You should remember keyword monitoring does more than reveal your rankings – it also shows what keywords are falling out of fashion and what are gaining popularity, which is also a result of changes in web search technology. You’re also in a position to learn how to alter your content to gain better ranking and engagement out of your audience. 

Monitor your brand

Brand monitoring online is essential today, has been for the past five years and will be foundational for any and all marketing strategies in the year to come. The process is extensive as there are a lot of platforms and stages where your fans and haters will speak freely about your brand, products and campaigns. We have seen large companies not really pay attention to their reputation and see how their earnest efforts to drum up positive engagement have completely backfired.

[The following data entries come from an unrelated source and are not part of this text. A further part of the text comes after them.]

DFT results

crystal  symmetry  system  method  remark  isotropic ²⁹Si hyperfine coupling a [MHz]  axial ²⁹Si hyperfine coupling b (A∥ = a + 2b) [MHz]
diamond cubic Si  Fd-3m  Te on Si's site next to a vacancy of Si, charge +1, spin 1/2, about Cs symmetry, nucleus: Si with 4 Si at 2.35 to 2.36 Å, 5.91 Å from the atom with the most spin, mean of 2 alike  DD-PBE0 on HSE06 geometries  the isotropic part lacks core polarization  -10.9  -2.03
4H-silicon carbide  P6₃mc  interstitial F atom adjacent to an interstitial F atom, 4H polytype, charge -1, spin 1/2, about Cs symmetry, nucleus: Si with 4 C at 1.81 to 1.90 Å, 1.81 Å from the atom with the most spin, mean of 2 alike  PBEsol on HSE06 geometries  this charge is never the stable one; the isotropic part lacks core polarization  15.5  0.53
quartz (silicon dioxide)  P3₂21  interstitial H atom adjacent to a Ge-for-Si substitution, charge 0, spin 1/2, about C1 symmetry, nucleus: Si with 4 O at 1.60 to 1.61 Å, 3.21 Å from the atom with the most spin  r2SCAN on HSE06 geometries  this charge is never the stable one; the isotropic part lacks core polarization  -14.6  -1.66
beta-silicon nitride  -  Ti-for-Si substitution, charge -2, spin 1, about Cs symmetry, nucleus: Si with 4 N at 1.65 to 1.77 Å, 2.82 Å from the atom with the most spin  r2SCAN on HSE06 geometries  the isotropic part lacks core polarization  -9.70  -0.57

Maybe you’ve heard about the McDonald’s fiasco, when they launched the now-infamous hashtag #McDStories. What was supposed to be a heartwarming conversation about how McDonald’s was integral to family memories turned into a public airing of grievances. A PR nightmare that could have been avoided. But that’s one example. Let’s take a moment of silence over other ill-conceived hashtags – #AskSeaWorld, #myNYPD, #AskJPM.

Through brand monitoring over forums, review sites, industry publications and think pieces, you gain a deeper, fuller understanding of the social sentiment towards your brand. If people are not all that into your brand, then maybe you should hold off from starting your own hashtag. Rather learn how to rehabilitate and meet customers’ needs. 

Monitor your social media presence

Although positioned last, this doesn’t diminish the true importance social media possesses for companies to maintain longevity and convert leads to sales. Did you know that more than 60% of all brand mentions happen over on Twitter? You can’t ignore the impact your Twitter, Instagram and Facebook profiles and pages have on your brand’s success and that’s why you should keep an eye out on how your customers and potential customers react to your presence on social media.

Yes, this certainly applies to direct mentions and engagement statistics. It’s important to see what types of posts and language prompt users to share, like and comment. If you share content that has no engagement, have you even posted content in the first place? Monitoring direct interactions or the lack thereof signals the health of your brand and gives you insights into the customer mind-sight at this particular moment in time. You have monitoring tools, which specialize in gathering such data, but also build on top of this metric and seek out other conversations concerning your brand on social media channels. After all, not everyone is going to tag you directly in a conversation, but that doesn’t mean you can’t do a little bit of eavesdropping.